- Task description -
Using the text on REINDEX support in PostgreSQL 14, answer these questions briefly.
1. Who committed the patch, and on what date?
2. Before this change, how did users have to reindex partitions?
3. In what does each partition get processed after the list of relations to work on is built?

Waiting for PostgreSQL 14 – Add support for partitioned tables and indexes in REINDEX

On 8th of September 2020, Michael Paquier committed patch:

Add support for partitioned tables and indexes in REINDEX
 
Until now, REINDEX was not able to work with partitioned tables and
indexes, forcing users to reindex partitions one by one.  This extends
REINDEX INDEX and REINDEX TABLE so as they can accept a partitioned
index and table in input, respectively, to reindex all the partitions
assigned to them with physical storage (foreign tables, partitioned
tables and indexes are then discarded).
 
This shares some logic with schema and database REINDEX as each
partition gets processed in its own transaction after building a list of
relations to work on.  This choice has the advantage to minimize the
number of invalid indexes to one partition with REINDEX CONCURRENTLY in
the event a cancellation or failure in-flight, as the only indexes
handled at once in a single REINDEX CONCURRENTLY loop are the ones from
the partition being working on.

- Collected material -

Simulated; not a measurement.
{"material": "Pnma TiSi(210) on Pmc2₁ ScAlN₂(010) [wurtzite (10-10)]", "family": "metals on semiconductors and insulators", "design": {"substrate": "ScAlN2", "film": "TiSi", "fit": 1}, "method": "One abrupt interface between two stoichiometric slabs in vacuum, at 0 K, with the film strained to the substrate. Indices are on the axes of each space group's standard setting. Each crystal was relaxed beforehand in r²SCAN+rVV10 in VASP. The learned potential PET-MAD ranked its faces and endings, and with D3 chose the arrangement, and but for magnetic metals and some other magnets set the film's thinning and inner displacements and each slab's far face, which DFT holds as they are. r²SCAN+rVV10 in our DFT code (PAW, 480 eV, dipole correction) relaxed up to 6 Å on each side of the interface, and the same atoms of each slab alone, for up to three pairs of endings. The values are those of the pair with the highest work of separation less the cost of its two cuts, which is the potential's less what the bare slabs gain in DFT. Band edges are those of the unstrained bulk crystals in HSE06, plus any spin–orbit shift from r²SCAN in VASP, lined up by the atoms' potentials in each slab's middle, and followed to the interface along any field there.", "check_against_measurements": {"summary": "The barriers were compared with published measurements on 249 pairs, whatever face was measured and with a pair's two barriers related by its measured gap, and were 0.45 eV off for electrons and 0.53 for holes (root mean square), with the largest misses on wide gaps. Their differences between two substrates under one metal beat predicting none, though for electrons only narrowly without the gaps of over 5 eV, but those between two metals on one substrate didn't: they were 0.44 eV off against 0.38, though 70% of those measured at 0.2 eV or more had the right sign. The works were compared with those of 62 pairs, mostly from liquid drops on ceramics or glass and then raised by 28% (the median by which the solid metals' calculated surface energies exceed their liquids' measured surface tensions), and were 0.76 J/m² too high on average, most of all on nitrides, SiC and diamond, and their differences were worse than predicting none (1.04 against 0.54 J/m²). The dipole is unchecked. Where two metals' barriers were calculated to differ by 0.65 eV or more, the measured difference was typically a third of that, so a ranking of metals is the calculation's, and may not hold in real contacts. The 25 electron barriers that were calculated at 0.6 eV or less, with 1.5 eV or more for holes, were 0.5 eV too low on average. About a fifth of the library was added after this comparison: most of its magnets, ordered alloys and semimetals, every crystal of over 24 atoms, and those with Pr, Nd or a noble gas. Eleven electron barriers with those metals, seven of them Cr's, were then 0.77 eV off, or 0.43 without Cr on BN, which was 2.2 eV too low. Three more were stopped unfinished.", "properties": {"electron barrier": {"bar": "missed, with an error in a change of substrate of 0.63 eV, against a bar of 0.40 and 1.31 for predicting no change", "least_change_taken_as_resolved": "0.65 eV"}, "hole barrier": {"bar": "missed, with an error in a change of substrate of 0.80 eV, against a bar of 0.40 and 1.71 for predicting no change", "least_change_taken_as_resolved": "0.8 eV"}}, "failed": {"a barrier's change between two metals on one substrate": "an error of 0.44 eV, against a bar of 0.40 and 0.38 for predicting no change", "work of separation": "an error in a change of 1.04 J/m², against a bar of 0.45 and 0.54 for predicting no change"}}, "known_limit": "Against measurements of liquid metals on crystals with a gap, this method's works of separation did worse than predicting no change. They are those of ideal, clean faces, and can be many times the measured ones, above all on diamond, SiC and nitrides.", "warnings": ["Under this face, ScAlN₂'s ordered cell has planes with unlike shares of Sc and Al, where a random alloy's are alike. So its bare levels and the values belong to this ordering and ending, and needn't be the alloy's.", "ScAlN₂ is a small ordered cell, which stands for a crystal whose mixed atoms are usually disordered. Its gap and band edges may differ from a random one's by a few tenths of an eV.", "Nothing tests how far the two crystals would react in time, or whether this interface could be grown. Other faces, endings or oxygen contents can give very different values."], "substrate": {"formula": "ScAlN2", "space_group": "Pmc2_1", "lattice_lengths_A": [3.322, 5.916, 4.934], "face": "(010)", "cells_in_the_ending": 1, "outer_planes_before_relaxing": "ScN, AlN at 1.0 Å, AlN at 2.8 Å", "on_the_relaxed_bare_face": "each element's outermost atom lies at a depth of 0.0 Å for Sc, 0.0 Å for N and 0.9 Å for Al", "hse06_gap_eV": 4.21, "r2scan_rvv10_gap_without_spin_orbit_coupling_eV": 3.37, "spin_orbit_coupling_included": false, "bare_ionisation_energy_eV": 4.51, "bare_electron_affinity_eV": 0.3}, "film": {"formula": "TiSi", "space_group": "Pnma", "lattice_lengths_A": [6.5, 3.627, 4.988], "face": "(210)", "cells_in_the_ending": 1, "outer_planes_before_relaxing": "Ti₂Si₂, Ti₂Si₂ at 0.7 Å, Ti₂Si₂ at 2.5 Å", "on_the_relaxed_bare_face": "each element's outermost atom lies at a depth of 0.0 Å for Si and 0.4 Å for Ti", "note": "The lattice lengths are the unstrained crystal's, and the bare levels the strained film's.", "bare_work_function_eV": 4.45}, "fit": "1 cell of TiSi(210) on 3 of ScAlN₂(010), with [001] along [001], in 49.2 Å² and 136 atoms; the film is strained by +2.3% and −1.1% in the plane and +0.1% along its normal", "values": {"electron_barrier_eV": 1.92, "hole_barrier_eV": 2.29, "work_of_separation_J_per_m2": 2.16, "shortest_distance_across_A": 1.84, "interface_dipole_eV": 2.23}, "standard_errors": {}, "definitions": {"electron_barrier_eV": "The substrate's conduction edge less the Fermi level.", "hole_barrier_eV": "The Fermi level less the substrate's valence edge.", "work_of_separation_J_per_m2": "The energy to part the interface into two relaxed slabs, with the film still strained.", "shortest_distance_across_A": "The shortest distance between an atom of the substrate and one of the film.", "interface_dipole_eV": "How far joining raises the film's levels against the substrate's, from where a common vacuum level puts them."}, "search": ["the learned potential PET-MAD, with D3's dispersion, relaxed 32 placings, and has a work of separation of 2.44 J/m² for this one", "ScAlN₂ ends, before relaxing and in one cell of its face, in ScN, AlN at 1.0 Å, AlN at 2.8 Å", "TiSi ends, before relaxing and in one cell of its face, in Ti₂Si₂, Ti₂Si₂ at 0.7 Å, Ti₂Si₂ at 2.5 Å", "ScAlN₂'s indices are on its ordered cell's axes, and its (010) is the (10-10) face of its parent wurtzite"], "other_endings": [], "bonding": "shortest distance across 1.84 Å (Si–N, the film's atom first); contacts within 1.17 times their covalent radii and 0.7 Å of both atoms' shortest: Si–N 2.0 per nm² at 1.84 Å, Ti–N 2.0 per nm² at 2.05 Å, Si–Sc 8.1 per nm² at 2.78–3.20 Å, Ti–Sc 8.1 per nm² at 2.99–3.53 Å", "structure": {"cell_A": [[0.0, 4.934, 0.0], [-9.965, 0.0, 0.0], [0.0, 0.0, 48.0]], "symbols": "Sc N Al N N Al N Sc Sc N Al N N Al N Sc Sc N Al N N Al N Sc Sc N Al N N Al N Sc Sc N Al N N Al N Sc Sc N Al N N Al N Sc Sc N Al N N Al N Sc Sc N Al N N Al N Sc Sc N Al N N Al N Sc Sc N Al N N Al N Sc Sc N Al N N Al N Sc Sc N Al N N Al N Sc Si Si Ti Ti Ti Ti Si Si Si Si Ti Ti Ti Ti Si Si Si Si Ti Ti Ti Ti Si Si Si Si Ti Ti Ti Ti Si Si Si Si Ti Ti Ti Ti Si Si", "substrate_atoms": 96, "positions_from_the_learned_potential_A": [[-6.65, 4.9, 6.97], [-6.65, 2.86, 7.0], [-4.99, 2.43, 7.83], [-4.99, 0.51, 7.98], [-4.99, 2.97, 9.65], [-4.99, 4.84, 9.77], [-6.65, 0.31, 10.67], [-6.65, 2.47, 10.72], [-6.64, 0.0, 12.79], [-6.64, 2.77, 12.84], [-4.98, 2.38, 13.76], [-4.98, 0.5, 13.88], [-4.98, 2.96, 15.54], [-4.98, 4.84, 15.65], [-6.64, 0.31, 16.58], [-6.64, 2.47, 16.63], [-6.64, 0.0, 18.7], [-6.64, 2.77, 18.75], [-4.98, 2.38, 19.68], [-4.98, 0.5, 19.8], [-4.98, 2.96, 21.45], [-4.98, 4.84, 21.57], [-6.64, 0.31, 22.5], [-6.64, 2.47, 22.55], [-6.64, 0.0, 24.59], [-6.64, 2.78, 24.66], [-4.97, 2.38, 25.55], [-4.97, 0.5, 25.67], [-4.96, 2.97, 27.33], [-4.97, 4.85, 27.41], [-6.64, 0.32, 28.32], [-6.63, 2.51, 28.41], [-3.33, 4.9, 6.97], [-3.33, 2.86, 7.0], [-1.67, 2.43, 7.83], [-1.67, 0.51, 7.98], [-1.67, 2.97, 9.65], [-1.67, 4.84, 9.77], [-3.33, 0.31, 10.67], [-3.33, 2.47, 10.72], [-3.32, 0.0, 12.79], [-3.32, 2.77, 12.84], [-1.66, 2.38, 13.76], [-1.66, 0.5, 13.88], [-1.66, 2.96, 15.54], [-1.66, 4.84, 15.65], [-3.32, 0.31, 16.58], [-3.32, 2.47, 16.63], [-3.32, 0.0, 18.7], [-3.32, 2.77, 18.75], [-1.66, 2.38, 19.68], [-1.66, 0.5, 19.8], [-1.66, 2.96, 21.45], [-1.66, 4.84, 21.57], [-3.32, 0.31, 22.5], [-3.32, 2.47, 22.55], [-3.3, 0.0, 24.6], [-3.31, 2.78, 24.66], [-1.67, 2.38, 25.58], [-1.66, 0.5, 25.76], [-1.68, 2.98, 27.35], [-1.65, 4.85, 27.55], [-3.39, 0.31, 28.46], [-3.32, 2.55, 28.48], [-0.01, 4.9, 6.97], [-0.01, 2.86, 7.0], [-8.31, 2.43, 7.83], [-8.31, 0.51, 7.98], [-8.31, 2.97, 9.65], [-8.31, 4.84, 9.77], [-0.0, 0.31, 10.67], [-0.0, 2.47, 10.72], [0.0, 0.0, 12.79], [0.0, 2.77, 12.84], [-8.3, 2.38, 13.76], [-8.3, 0.5, 13.88], [-8.3, 2.96, 15.54], [-8.3, 4.84, 15.65], [0.0, 0.31, 16.58], [0.0, 2.47, 16.63], [0.0, 0.0, 18.7], [0.0, 2.77, 18.75], [-8.3, 2.38, 19.68], [-8.3, 0.5, 19.8], [-8.3, 2.96, 21.45], [-8.3, 4.84, 21.57], [0.0, 0.31, 22.5], [0.0, 2.47, 22.55], [-0.01, 0.01, 24.61], [-0.01, 2.78, 24.67], [-8.3, 2.39, 25.55], [-8.31, 0.51, 25.69], [-8.28, 2.99, 27.32], [-8.33, 4.86, 27.44], [-9.92, 0.31, 28.48], [-9.95, 2.43, 28.36], [-4.0, 2.58, 41.03], [-8.98, 1.57, 41.03], [-1.56, 1.46, 40.61], [-6.55, 2.7, 40.61], [-4.56, 0.19, 40.17], [-9.54, 3.96, 40.17], [-2.21, 3.97, 40.31], [-7.19, 0.18, 40.3], [-1.26, 2.65, 38.46], [-6.25, 1.51, 38.46], [-8.86, 1.49, 38.37], [-3.87, 2.66, 38.37], [-1.88, 0.22, 37.85], [-6.87, 3.92, 37.85], [-9.47, 4.05, 37.68], [-4.48, 0.1, 37.68], [-8.52, 2.6, 36.06], [-3.53, 1.56, 36.06], [-6.15, 1.47, 35.92], [-1.17, 2.66, 35.92], [-9.12, 0.2, 35.42], [-4.14, 3.95, 35.42], [-6.76, 4.03, 35.28], [-1.77, 0.12, 35.31], [-5.8, 2.59, 33.68], [-0.82, 1.54, 33.65], [-3.44, 1.45, 33.54], [-8.41, 2.68, 33.48], [-6.43, 0.22, 32.96], [-1.45, 3.91, 33.04], [-4.07, 4.02, 32.85], [-9.02, 0.16, 32.88], [-3.11, 2.51, 31.23], [-8.06, 1.62, 31.07], [-0.7, 1.36, 31.11], [-5.72, 2.7, 31.24], [-3.64, 0.15, 30.44], [-8.79, 4.03, 30.68], [-1.34, 3.84, 30.5], [-6.32, 0.13, 30.11]], "relaxed_positions_A": [[-6.65, 4.9, 6.97], [-6.65, 2.86, 7.0], [-4.99, 2.43, 7.83], [-4.99, 0.51, 7.98], [-4.99, 2.97, 9.65], [-4.99, 4.84, 9.77], [-6.65, 0.31, 10.67], [-6.65, 2.47, 10.72], [-6.64, 0.0, 12.79], [-6.64, 2.77, 12.84], [-4.98, 2.38, 13.76], [-4.98, 0.5, 13.88], [-4.98, 2.96, 15.54], [-4.98, 4.84, 15.65], [-6.64, 0.31, 16.58], [-6.64, 2.47, 16.63], [-6.64, 0.0, 18.7], [-6.64, 2.77, 18.75], [-4.98, 2.38, 19.68], [-4.98, 0.5, 19.8], [-4.98, 2.96, 21.45], [-4.98, 4.84, 21.57], [-6.64, 0.31, 22.5], [-6.64, 2.47, 22.55], [-6.63, 0.0, 24.6], [-6.63, 2.78, 24.65], [-4.97, 2.38, 25.57], [-4.97, 0.5, 25.69], [-4.96, 2.97, 27.34], [-4.96, 4.85, 27.45], [-6.63, 0.34, 28.33], [-6.62, 2.51, 28.45], [-3.33, 4.9, 6.97], [-3.33, 2.86, 7.0], [-1.67, 2.43, 7.83], [-1.67, 0.51, 7.98], [-1.67, 2.97, 9.65], [-1.67, 4.84, 9.77], [-3.33, 0.31, 10.67], [-3.33, 2.47, 10.72], [-3.32, 0.0, 12.79], [-3.32, 2.77, 12.84], [-1.66, 2.38, 13.76], [-1.66, 0.5, 13.88], [-1.66, 2.96, 15.54], [-1.66, 4.84, 15.65], [-3.32, 0.31, 16.58], [-3.32, 2.47, 16.63], [-3.32, 0.0, 18.7], [-3.32, 2.77, 18.75], [-1.66, 2.38, 19.68], [-1.66, 0.5, 19.8], [-1.66, 2.96, 21.45], [-1.66, 4.84, 21.57], [-3.32, 0.31, 22.5], [-3.32, 2.47, 22.55], [-3.31, 0.0, 24.61], [-3.31, 2.78, 24.65], [-1.67, 2.37, 25.59], [-1.67, 0.49, 25.73], [-1.68, 2.96, 27.36], [-1.65, 4.85, 27.54], [-3.38, 0.32, 28.47], [-3.32, 2.55, 28.5], [-0.01, 4.9, 6.97], [-0.01, 2.86, 7.0], [-8.31, 2.43, 7.83], [-8.31, 0.51, 7.98], [-8.31, 2.97, 9.65], [-8.31, 4.84, 9.77], [-0.0, 0.31, 10.67], [-0.0, 2.47, 10.72], [0.0, 0.0, 12.79], [0.0, 2.77, 12.84], [-8.3, 2.38, 13.76], [-8.3, 0.5, 13.88], [-8.3, 2.96, 15.54], [-8.3, 4.84, 15.65], [0.0, 0.31, 16.58], [0.0, 2.47, 16.63], [0.0, 0.0, 18.7], [0.0, 2.77, 18.75], [-8.3, 2.38, 19.68], [-8.3, 0.5, 19.8], [-8.3, 2.96, 21.45], [-8.3, 4.84, 21.57], [0.0, 0.31, 22.5], [0.0, 2.47, 22.55], [-0.01, 0.01, 24.63], [-0.0, 2.78, 24.66], [-8.29, 2.38, 25.57], [-8.29, 0.5, 25.68], [-8.27, 2.97, 27.35], [-8.32, 4.85, 27.45], [-9.93, 0.34, 28.35], [-9.95, 2.43, 28.4], [-4.04, 2.57, 41.15], [-9.03, 1.57, 41.15], [-1.61, 1.45, 40.73], [-6.59, 2.69, 40.73], [-4.61, 0.19, 40.29], [-9.59, 3.95, 40.29], [-2.26, 3.97, 40.42], [-7.24, 0.18, 40.42], [-1.31, 2.64, 38.57], [-6.29, 1.5, 38.57], [-8.9, 1.49, 38.49], [-3.92, 2.65, 38.49], [-1.93, 0.22, 37.97], [-6.91, 3.92, 37.97], [-9.52, 4.05, 37.79], [-4.53, 0.1, 37.79], [-8.57, 2.59, 36.18], [-3.58, 1.55, 36.18], [-6.2, 1.47, 36.04], [-1.21, 2.66, 36.04], [-9.16, 0.2, 35.53], [-4.18, 3.95, 35.53], [-6.8, 4.02, 35.38], [-1.82, 0.11, 35.41], [-5.8, 2.58, 33.78], [-0.83, 1.54, 33.79], [-3.44, 1.47, 33.63], [-8.42, 2.67, 33.58], [-6.42, 0.2, 33.06], [-1.45, 3.91, 33.14], [-4.07, 4.03, 32.93], [-9.03, 0.16, 33.0], [-3.11, 2.55, 31.28], [-8.07, 1.56, 31.14], [-0.71, 1.4, 31.28], [-5.74, 2.71, 31.3], [-3.65, 0.16, 30.49], [-8.76, 3.97, 30.84], [-1.32, 3.9, 30.57], [-6.35, 0.1, 30.13]], "largest_force_eV_per_A": 0.048}, "run_times": ["structure search with the learned potential PET-MAD and D3 (136 atoms): 168 s on 16 vCPUs (Intel Xeon).", "r²SCAN+rVV10 potentials and edges of a bulk crystal in our DFT code (8 atoms): 4 s on 16 vCPUs (AMD EPYC).", "HSE06 band edges of a bulk crystal in our DFT code (8 atoms): 5 s on 16 vCPUs (AMD EPYC).", "r²SCAN+rVV10 relaxation of a slab in our DFT code, 3 runs (40 to 136 atoms): 44 to 259 s each on 16 vCPUs (Intel Xeon).", "r²SCAN+rVV10 single point of a slab in our DFT code, 3 runs (40 to 136 atoms): 20 to 326 s each on 16 vCPUs (AMD EPYC, Intel Xeon)."]}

- Answer for this exercise -
1. Michael Paquier, on 8th of September 2020.
2. One by one.
3. In its own transaction.